Mr. Rose has an unusual perspective. He also founded the Harlem Educational Activities Fund, or HEAF, a small nonprofit organization that provides enrichment programs to urban students with the goal of getting them into New York's elite public high schools.

Contributions to the fund have dropped significantly over the last year, so its staff has been making what Mr. Rose called herculean efforts to attract new donors and re-enlist dormant donors. But HEAF is also making contingency plans.

''I think every charity today is hoping life will get better but uncomfortably preparing to adjust if it doesn't,'' Mr. Rose said, ''which means eating into reserves, deferring programs you wanted to start and retrenching.''

Mr.
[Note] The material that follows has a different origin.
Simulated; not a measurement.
{"formula": "Co2VTe6", "space_group": "C2/m", "property": "electric field gradients and quadrupole couplings", "method": {"name": "r²SCAN+rVV10", "program": "dft", "known_error": "In our tests on 74 crystals, none a known magnet or with a U, 83 quadrupole couplings lay typically 10% from the measured ones, but small ones can be far off, and in four salts with nearly degenerate d orbitals Fe's Mössbauer splittings were mostly 1.6 to 3 times too large."}, "notes": ["The gradients are for atoms at rest. Vzz is the tensor's principal value of largest size. A coupling is the size of eQVzz/h, for the isotope's tabulated quadrupole moment Q (Stone, IAEA, INDC(NDS)-0833, 2021). A site's number counts its element's sites in the structure's order.", "Spin–orbit coupling is left out, which can move the gradients at and beside Te. In our tests it moved some heavy elements' by next to nothing, and Bi's in Bi₂Se₃ by over half.", "The gradients are those of the magnetic state, whose order, uneven filling of the orbitals or slight distortion can give a site a gradient or an asymmetry that the structure's symmetry forbids. Where it makes a site's atoms differ, the largest is given. An NQR line leaves out the hyperfine field of that order, which would split it.", "The remaining notes are on the crystal's structure and ground state.", "r²SCAN+rVV10 can give a metal moments that are too large, or that the real one lacks, and can choose the wrong order."], "caution": "Some of these results are doubtful; see the notes after them.", "values": {"sites": {"Co": {"Vzz_1e21_V_per_m2": 1.55, "asymmetry": 0.39, "isotope": "59Co", "quadrupole_coupling_size_MHz": 15.7, "highest_NQR_line_MHz": 3.32}, "V": {"Vzz_1e21_V_per_m2": -2.97, "asymmetry": 0.86, "Vzz_axis": "at 71° to its shortest bond (to Te)", "isotope": "51V", "quadrupole_coupling_size_MHz": 3.74, "highest_NQR_line_MHz": 0.738}, "Te1": {"Vzz_1e21_V_per_m2": -21.2, "asymmetry": 0.38}, "Te2": {"Vzz_1e21_V_per_m2": -14.3, "asymmetry": 0.24}, "Te3": {"Vzz_1e21_V_per_m2": -21.2, "asymmetry": 0.61}}}, "structure": {"cell": {"a": 13.098, "b": 3.672, "c": 10.397, "beta": 118.87}, "sites": [["Co", "4i", 0.3435, 0, 0.6812], ["V", "2a", 0, 0, 0], ["Te", "4i", 0.0048, 0, 0.2606], ["Te", "4i", 0.3099, 0, 0.4179], ["Te", "4i", 0.3286, 0, 0.9156]], "relaxed_in": "r²SCAN+rVV10", "starting_structure": "a calculated one from the Alexandria database"}, "ground_state": {"method": "r²SCAN+rVV10", "program": "dft", "energy_above_hull_meV_per_atom": 82, "magnetic_order": "antiferromagnetic"}, "notes_on_the_results": {"notes": ["By Löwdin's projections, V's d orbitals hold 3.91 electrons, and dxy + dx²−y² − (dxz + dyz)/2 − dz² is −0.16, with z along the axis of Vzz. These counts move charge from anions to cations, so they compare only between sites with like neighbours, and to about 0.03 electron. A positive imbalance makes Vzz more positive, but uneven p orbitals, which aren't counted, often outweigh it.", "At Co, Te1, Te2 and Te3, a coarser mesh of k-points may change the gradient by up to a quarter, or by 0.04 × 10²¹ V/m² where it is small.", "Where the asymmetry is near 1, Vzz's sign and axis say little.", "The remaining notes are on the crystal's structure and ground state.", "In its magnetic order, a distortion strains the crystal by up to 1.2% and shifts atoms by up to 0.05 Å, which is averaged out in the structure that is given."]}, "run_times": {"this_property": ["r²SCAN+rVV10 single point with electric field gradients, 2 runs (18 atoms, spin-polarised): 2.2 min (240 k-points) and 4.1 min (462 k-points) on 16 vCPUs (AMD EPYC).", "r²SCAN+rVV10 single point (18 atoms, 216 k-points, spin-polarised): 1.8 min on 16 vCPUs (AMD EPYC).", "Together these used 2.2 vCPU-hours."]}}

Stamp, whose Charity Navigator service analyzes tax returns of some 1,200 charities and rates them, said many have stopped hiring and reduced or eliminated programs.

But the pain has not been equally spread among organizations, Mr. Stamp said. The charities he said would weather the donor drought best were service providers like food banks and homeless shelters, whose effectiveness can be measured easily, and community trusts, which have expertise in giving.

''Dollars are scarce, so donors are even more concerned that their giving is not wasted,'' he said.

The breaking of a major pledge in the New York area last became public in the late 1980's, when Ivan F. Boesky, the arbitrageur who was convicted of insider trading, failed to make good on commitments to Princeton University and the Jewish Theological Seminary.

But rumors about major donors reneging on pledges now abound. Cultural institutions have spread whispers about various Wall Street figures who are in arrears, but no officials will make those charges on the record, because embarrassing donors is taboo in the charity world.

To maintain commitments while dealing with the realities of the economy, several major donors have said they are extending the time over which they will be paying off pledges. Ted Turner told The Wall Street Journal his stake in AOL Time Warner Inc. had lost so much value he planned to stretch a five-year, $250 million pledge to the Nuclear Threat Initiative, which works to abolish nuclear weapons, over seven years.

At Ashoka, Vinette Brown, the associate director of development (charity's word for fund-raising), said she has seen some donors who were unable to pay off pledges. For instance, Ashoka has received $2 million of a five-year, $5 million pledge but does not expect to receive the remaining $3 million, Ms. Brown said. A $1 million oral pledge has evaporated, she said.

''It's not the person's fault,'' Ms. Brown said. ''His stock is at 1 percent of its peak level.''

Luckily for Ashoka, only 10 percent of its endowment is exposed to the fluctuations of stocks, so it has not suffered as badly as many charities, including the David and Lucile Packard Foundation, whose endowment is down more than 50 percent; the Lilly Endowment, which is down more than 40 percent; and the Ford Foundation, down 30 percent.

Ashoka has made up some of the contribution deficit by finding new donors, like the American Indian Association, which gave $500,000, and the Hilti Corporation, which is underwriting a program in Egypt. Still, it has cut $3 million from its budget, and Mr. Drayton was not optimistic.

When the impact of the oil crisis struck foundations in 1975, their giving dropped 28 percent and did not recover for 10 years, according to The Chronicle of Philanthropy.

''This looks worse than it did then,'' Mr. Drayton said last week when the stock market was dropping. ''This bubble is worse than anything we've ever seen in the entire financial history of the United States, and that is not encouraging.''

Correction: August 1, 2002, Thursday An article on Monday about the finances of charities affected by the decline in the stock market misidentified a donor found by one nonprofit organization, Ashoka, to make up part of its deficit. The donor is the American India Foundation, not the American Indian Association.